What is required -
Using the text on the Bank's CRE lending and credit loss allowance, answer these questions.
1. How are owner-occupied CRE loans classified when the Bank's CRE concentration is calculated under the regulatory guidance?
2. What was the allowance for credit losses on loans as of December 31, 2024?
3. To what was the reduction in allowance mainly attributed?

In accordance with OCC Bulletin 2006-46, "
Concentrations in Commercial Real Estate Lending, Sound Risk Management Practices: Interagency Guidance on CRE Concentration Risk Management
", and the Joint Interagency Guidance (71 FR 74580), the Bank monitors its CRE lending relative to total capital. As of September 30, 2025, the Bank’s CRE concentration was 267% of total Tier 1 capital plus allowance for credit loss, below the Bank’s concentration policy limit of 350%. This concentration level is slightly above the 300% supervisory monitoring threshold outlined in the guidance. Exceeding this threshold does not, by itself, indicate unsafe or unsound banking practices; however, it subjects the Bank to heightened supervisory expectations for portfolio management, risk assessment, and capital planning. Management maintains portfolio management procedures, underwriting standards, and stress testing practices consistent with these regulatory expectations. For purposes of calculating the Bank’s CRE concentration in accordance with this regulatory guidance, owner-occupied CRE loans are excluded from the CRE total and classified as commercial and industrial (“C&I”) loans; however, the CRE portfolio tables above include owner-occupied CRE for presentation purposes.
The allowance for credit losses on loans was $7.2 million as of September 30, 2025, compared to $7.3 million as of December 31, 2024, a reduction of $0.1 million. The reduction in allowance was mainly attributed to a decrease in reserve for loan portfolio sale. Based upon the overall assessment and evaluation of the loan portfolio as of September 30, 2025, management has determined that the $7.2 million allowance for credit loss representing 1.22% of gross loans, is adequate to cover expected credit losses under current economic conditions. This assessment follows current expected credit loss ("CECL") guidance, which requires estimating expected losses over the life of the loans, considering historical data, current conditions, and future forecasts.

Dataset excerpt -
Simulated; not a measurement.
{"formula": "NaOsO3", "space_group": "Pnma", "property": "vacancy", "of": {"defect": "Os vacancy", "charge": 0}, "method": {"name": "r²SCAN supercell, relaxed in a fixed cell", "program": "dft", "known_error": "In 25 pure metals the vacancy's energy was 0.3 eV from the measured one on average and up to 1.1 eV off, and five vacancies other than O's in compounds with a gap were 0.2 to 1.1 eV too low; no alloy or metallic compound was checked, and of magnetic compounds only two oxides, whose O vacancies were 0.3 and 0.9 eV too high."}, "notes": ["It is in an antiferromagnetic supercell of 80 atoms that repeats every 10.6 Å.", "In the compound the chemical potential of Os is at most its element's, and wherever it is lower, the vacancy costs less by as much.", "Only the neutral defect was calculated, though in a crystal with a gap a charged one may cost less.", "The values leave out spin–orbit coupling.", "The remaining notes are on the crystal's structure and ground state.", "A real form can lie above another if it is made at high pressure or temperature. DFT can also misrank two forms, as r²SCAN puts rutile above anatase, and hcp Co above bcc.", "With spin–orbit coupling a gap in r²SCAN is usually too narrow, so it needn't be nearer the real one than the gap without.", "The magnetic orders were compared without spin–orbit coupling, which is strong on Os, and can change which is lowest.", "r²SCAN can choose the wrong magnetic order, or give one to a crystal that really has none."], "caution": "Some of these results are doubtful; see the notes after them.", "values": {"formation_energy_with_its_atom_put_in_its_element_eV": 3.61, "the_same_with_no_atom_moved_eV": 6.92, "element_as": "hcp Os (space group P6_3/mmc)", "change_of_net_moment_muB": 2.0}, "structure": {"cell": {"a": 5.376, "b": 7.562, "c": 5.314}, "sites": [["Na", "4c", 0.0387, 0.25, 0.491], ["Os", "4a", 0, 0, 0], ["O", "4c", 0.4869, 0.25, 0.5813], ["O", "8d", 0.2087, 0.5413, 0.7071]], "relaxed_in": "r²SCAN", "starting_structure": "a calculated one from the Materials Project"}, "ground_state": {"method": "r²SCAN", "program": "dft", "energy_above_hull_meV_per_atom": 7, "magnetic_order": "antiferromagnetic"}, "notes_on_the_results": {"notes": ["Relaxing moves the nearest atoms: 6 O by 0.18 Å outwards on average.", "The crystal's gap in r²SCAN is 0.59 eV, and the vacancy leaves 0.3 electrons in it, about 0.2 eV above the valence band, and 5.0 empty states in it, about 0.3 eV above the valence band (from 0.0 to 0.5 eV in this cell). Further filled levels lie up to about 0.1 eV above the valence band.", "Many real oxides, nitrides and halides trap a hole on one or two anions beside a cation's vacancy, and a functional without exact exchange tends to spread it. So such a vacancy's empty levels may lie much deeper in the gap, and nothing here shows that it is a shallow acceptor.", "A learned potential (PET-OMat) gave DFT its first guess, and found no other low minimum by pushing the atoms around this vacancy. Eight further starting structures for DFT had a new bond or two between the vacancy's anions, or one anion moved into the empty site. Those gave no clearly lower form. Also relaxed: the same site from a starting structure with bonded anions, 3.14 eV higher (its largest move is O's 1.16 Å, its shortest new contact is O–O at 1.37 Å and its highest filled level lies about 0.2 eV above the valence band); the same site from a starting structure with bonded anions, 3.39 eV higher (its largest move is O's 1.10 Å, its shortest new contact is O–O at 1.39 Å and its highest filled level lies about 0.2 eV above the valence band).", "The remaining notes are on the crystal's structure and ground state.", "The crystal lies 7 meV per atom above another structure of this formula, one from our own calculations in space group P2_1/m.", "Without a U, the gap in r²SCAN of a compound with moments on an open d shell can be several times too narrow."]}, "run_times": {"this_property": ["The learned potential PET-OMat, relaxations of a supercell with a vacancy (79 atoms, 1 defect position): 75 s on 16 vCPUs (AMD EPYC).", "r²SCAN relaxation in a fixed cell, 10 runs (16 k-points, spin-polarised): from 61 s (80 atoms, 5 steps) to 5.4 min (79 atoms, 16 steps) on 16 vCPUs (AMD EPYC), summing to 27 min.", "r²SCAN single point, 13 runs (spin-polarised): from 7 s (20 atoms, 64 k-points) to 1.7 min (79 atoms, 48 k-points) on 16 vCPUs (AMD EPYC), summing to 12 min.", "Together these used 11 vCPU-hours.", "Its runs, timed or not, include those on the perfect crystal, but not any shared ones behind its element's energy."]}}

Reply to the exercise -
1. They are classified as commercial and industrial ("C&I") loans.
2. It was $7.3 million.
3. It was mainly attributed to a decrease in reserve for loan portfolio sale.